Quote Originally Posted by Sir C View Post
You've missed a minor detail, g.

On 23rd June 2016 the electorate voted on a referendum, mandated by parliament, to leave the EU.

On 23rd June 2016 every political party in the UK became the Brexit Party, for if political parties do not exist to carry out the wishes of the electorate, why do they exist?
The wishes of the electorate change, C. That's why we have elections. The ability to change one's mind is what differentiates us from a dictatorship.

Constitutionally, it was also an advisory referendum, it was mandated by the previous parl which can't bind this one, and no manifestos matter given it was a hung parl. Therefore it's up to the MPs to be representatives, not delegates, to cite Burke.

If my side stops it then your side can go out and vote for the Brexit Party (or their Tory clone) on a manifesto of Art 50, no negotiation and WTO.

That's how it works.

We had an advisory referendum passed by a previous parl, with the HoC now containing a majority of members who stood on a "We won't have a no deal" platform. The Tories said they'd have a deal, but as long as it was better than no deal. That is a judgement to be made by the individual MP.

But no matter, we didn't vote for no deal in a binding referendum, and even if we had, the 2017 GE trumps it constitutionally. (Though if we had, the govt would have had no need to call a GE in 2017.)

The public didn't want a no deal then and don't want a no deal now. And more to the constitutional point, their elected representatives no want no deal.

If you don't like it, vote for a party that wants to change MPs from representatives to delegates, or introduce direct democracy, or even a dictatorship.

But until you do,we have over 200 years of constitutional precedence for this since Burke's declaration to the electors of Bristol in 1774.

Would have hoped a gent like yourself would have understood the constitutional history of our proud nation, C.

Just like there was no "No Deal" option on the ballot, there also wasn't an option to end our representative, parliamentary democracy.

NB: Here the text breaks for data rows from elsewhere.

First-principles data

r2SCAN+rVV10 run on Sn3PSe2 in I4/mmm finished: imaginary part of the dielectric constant due to interband transitions at 0.5 eV = 51, imaginary part of the dielectric constant due to interband transitions at 0.75 eV = 30, imaginary part of the dielectric constant due to interband transitions at 1 eV = 27, imaginary part of the dielectric constant due to interband transitions at 1.25 eV = 16, imaginary part of the dielectric constant due to interband transitions at 1.5 eV = 21, imaginary part of the dielectric constant due to interband transitions at 2 eV = 44
r2SCAN run on tetragonal V3S in P4_2/nbc, no. 133 finished: electric field gradient Vzz at S = 2.07 ×10²¹ V/m², asymmetry parameter of the electric field gradient at S = 0.56, modulus of the sulfur nuclear quadrupole coupling e²Qq/h = 3.48 MHz, position of the highest-frequency peak in the sulfur NQR spectrum = 1.83 MHz
r2SCAN run on La6Au5Ge in Immm finished: real part ε1 of the complex permittivity for 633 nm light = -7.7, ε2 at 633 nm = 14
r2SCAN run on monoclinic Yb2CuOsO6 in C2/m, no. 12 finished: closest Os–O contact distance = 1.95 angstrom, closest Cu–O contact distance = 1.98 angstrom, closest Yb–O contact distance = 2.18 angstrom
r2SCAN run on tetragonal YPt2In7 in I4/mmm, no. 139 finished: elastic modulus c11 = 117 GPa, elastic modulus c12 = 61.7 GPa, elastic modulus c13 = 58.0 GPa, elastic modulus c33 = 127 GPa, elastic modulus c44 = 36.8 GPa, elastic modulus c66 = 40.7 GPa
r2SCAN+U run on tetragonal BiMnCrO6 in P4_2nm, no. 102 finished: m*_DOS (electrons) = 0.60 m₀, CB effective density of states at 300 K = 1.2e+19 cm⁻³, energy separation to the next conduction band of the same spin = 0.92 eV, hole effective mass = 3.6 m₀, hole density-of-states effective mass = 5.1 m₀, effective density of states for holes at T = 300 K = 2.9e+20 cm⁻³
r2SCAN run on orthorhombic SrErCuS3 in Cmcm, no. 63 finished: hole effective mass along the a axis = 0.56 m₀, hole effective mass along the c axis = 1.4 m₀, hole mass along the b-axis = 2.5 m₀
r2SCAN with spin–orbit coupling run on C9H10ClNO in P-1 finished: r2SCAN-calculated gap including spin-orbit effects = 2.10 eV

Simulation summary

compound, space group, system, functional, E_f [eV]
Sc2Ga3Al3N8, Pm, "neutral N vacancy (next to 1 Al and 3 Sc), 32-atom cell, from the pure elements", GGA-PBEsol, 4.52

First-principles data

Compound	Space group	Case	Functional	Computed band gap Eg [eV]
TeAsCl	#156	-	HSE06+D3(BJ)	1.63
(11-20)-oriented BeZn3S2Se2 surface	#160	9.5 Å film	HSE03	3.22
NbCoGe	#216	-	r²SCAN	1.34
WPd4Au	Pmmm	(110) surface, 9.1 Å film	PBEsol	0.00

Calculated properties

1. rhombohedral ordered Mg0.4Cd0.6Se0.6Te0.4 (space group R3m, #160), uniaxial strain ε = -2.4% along [0001]: DFT-HSE06 volume 30 Å³ per atom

In fact, the clusterfück of the last 3 years is all down to these two facts. And I'm afraid, constitutionally, our representatives elected in 2017 trump the non specific wishes of an advisory referendum in 2016.

Bit of a pickle, but there we be. And had the ERG voted for the proffered deal, we'd have left no matter how many lefties like me went a-protesting.

Ironically, I agree that May's deal was vassalage, and would personally rather have no deal than that (unless we first got the consent of NI to break the union in this way.)

But no deal wasn't on the ballot, nor in the manifestos, and - the only thing that matters constitutionally - isn't in the hearts of a majority of our elected representatives.

If we don't like howthey choose to vote, we can kick 'em out next GE.

This is the way it has worked since the Great Reform Act, and in many boroughs, since the preceding centuries.